In short, the system is completely backward.
Lifers at state prisons can learn to be welders, plumbers or auto mechanics — trades many will never practice as free men — while prisoners housed in local prisons, and are certain to be released, gain no skills and leave jail with nothing more than “$10 and a bus ticket.”
These ex-convicts, with almost no rehabilitation and little prospect for supporting themselves, return to the already-struggling communities that were rendered that way in part because so many men are being extracted on such a massive scale. There the cycle of crime often begins again, with innocent people caught in the middle and impressionable young eyes looking on.
According to The Times-Picayune: “In five years, about half of the state’s ex-convicts end up behind bars again.”
This suits the prison operators just fine. They need them to come back to the “honey holes.”

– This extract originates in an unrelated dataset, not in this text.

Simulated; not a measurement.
{"formula": "CsAuPuSe3", "space_group": "Cmcm", "property": "electric field gradients and quadrupole couplings", "method": {"name": "r²SCAN+rVV10", "program": "dft", "known_error": "In our tests on 74 crystals, none a known magnet or with a U, 83 quadrupole couplings lay typically 10% from the measured ones, but small ones can be far off, and in four salts with nearly degenerate d orbitals Fe's Mössbauer splittings were mostly 1.6 to 3 times too large."}, "notes": ["The gradients are for atoms at rest. Vzz is the tensor's principal value of largest size. A coupling is the size of eQVzz/h, for the isotope's tabulated quadrupole moment Q (Stone, IAEA, INDC(NDS)-0833, 2021). A site's number counts its element's sites in the structure's order. The gradients are calculated with harder PAW data than usual, which can change the gradients at elements other than Au by about a tenth.", "Spin–orbit coupling is left out, which can move the gradients at and beside Au and Pu. In our tests it moved some heavy elements' by next to nothing, and Bi's in Bi₂Se₃ by over half.", "The gradients are those of the magnetic state, whose order, uneven filling of the orbitals or slight distortion can give a site a gradient or an asymmetry that the structure's symmetry forbids. Where it makes a site's atoms differ, the largest is given. An NQR line leaves out the hyperfine field of that order, which would split it.", "The remaining notes are on the crystal's structure and ground state.", "A partly filled 5f shell has several states in r²SCAN, and a calculation can end in one that is up to 0.1 eV per atom above the lowest, with another gap and another ranking of the magnetic orders.", "r²SCAN puts the filled 5f levels of plutonium too high and the empty ones too low, so the real gap may be much wider than r²SCAN's.", "The ground state's band edges weren't searched for again with spin–orbit coupling, so its gap with that may be too wide. The ground state's two gaps alone don't show whether spin–orbit coupling has inverted the bands.", "r²SCAN+rVV10 can choose the wrong magnetic order, or give one to a crystal that really has none."], "caution": "Some of these results are doubtful; see the notes after them.", "structure": {"cell": {"a": 4.221, "b": 15.637, "c": 10.742}, "sites": [["Cs", "4c", 0, 0.2536, 0.25], ["Au", "4c", 0, 0.546, 0.25], ["Pu", "4a", 0, 0, 0], ["Se", "4c", 0, 0.9403, 0.25], ["Se", "8f", 0, 0.3796, 0.5395]], "relaxed_in": "r²SCAN+rVV10", "starting_structure": "a calculated one from the Alexandria database"}, "values": {"sites": {"Cs": {"Vzz_1e21_V_per_m2": 6.04, "asymmetry": 0.5, "isotope": "133Cs", "quadrupole_coupling_size_MHz": 0.501, "highest_NQR_line_MHz": 0.105}, "Pu": {"Vzz_1e21_V_per_m2": null}, "Se1": {"Vzz_1e21_V_per_m2": 13.7, "asymmetry": 0.89}, "Se2": {"Vzz_1e21_V_per_m2": 17.1, "asymmetry": 0.06}}}, "ground_state": {"method": "r²SCAN+rVV10", "program": "dft", "energy_above_hull_meV_per_atom": 0, "magnetic_order": "antiferromagnetic", "kind_of_order_is_decided_in_this_method": false}, "notes_on_the_results": {"notes": ["In 10²¹ V/m², Vzz comes out as +18.8 (asymmetry 0.88) at Pu. That isn't given as a value, since the f shell may be partly filled, and this calculation can't be relied on for which of its orbitals are filled.", "By Löwdin's projections, Au's d orbitals hold 9.65 electrons, and dxy + dx²−y² − (dxz + dyz)/2 − dz² is +0.08, with z along the axis of Vzz. These counts move charge from anions to cations, so they compare only between sites with like neighbours, and to about 0.03 electron. A positive imbalance makes Vzz more positive, but uneven p orbitals, which aren't counted, often outweigh it.", "Where the asymmetry is near 1, Vzz's sign and axis say little.", "The remaining notes are on the crystal's structure and ground state.", "The ground state's moments on plutonium are the spins alone, without the orbital moments that spin–orbit coupling brings. The real moments on plutonium, and their order, may be quite different, or they may vanish.", "The magnetic order is undecided, since the lowest states are too close to rank with confidence."]}, "run_times": {"this_property": ["r²SCAN+rVV10 single point with electric field gradients, with its SCF unconverged (24 atoms, 60 k-points, spin-polarised, 800 eV cutoff): 31 min on 16 vCPUs (Intel Xeon).", "r²SCAN+rVV10 single point with electric field gradients (24 atoms, 60 k-points, spin-polarised, 800 eV cutoff): 17 min on 16 vCPUs (Intel Xeon).", "r²SCAN+rVV10 single point (24 atoms, 60 k-points, spin-polarised): 15 min on 16 vCPUs (Intel Xeon).", "Together these used 17 vCPU-hours."]}}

Furthermore, the more money the state spends on incarceration, the less it can spend on preventive measures like education. (According to Education Week’s State Report Cards, Louisiana was one of three states and the District of Columbia to receive an F for K-12 achievement in 2012, and, this year, the state, over all, is facing a $220 million deficit in its $25 billion budget.)
Louisiana is the starkest, most glaring example of how our prison policies have failed. It showcases how private prisons do not serve the public interest and how the mass incarceration as a form of job creation is an abomination of justice and civility and creates a long-term crisis by trying to create a short-term solution.
As the paper put it: “A prison system that leased its convicts as plantation labor in the 1800s has come full circle and is again a nexus for profit.”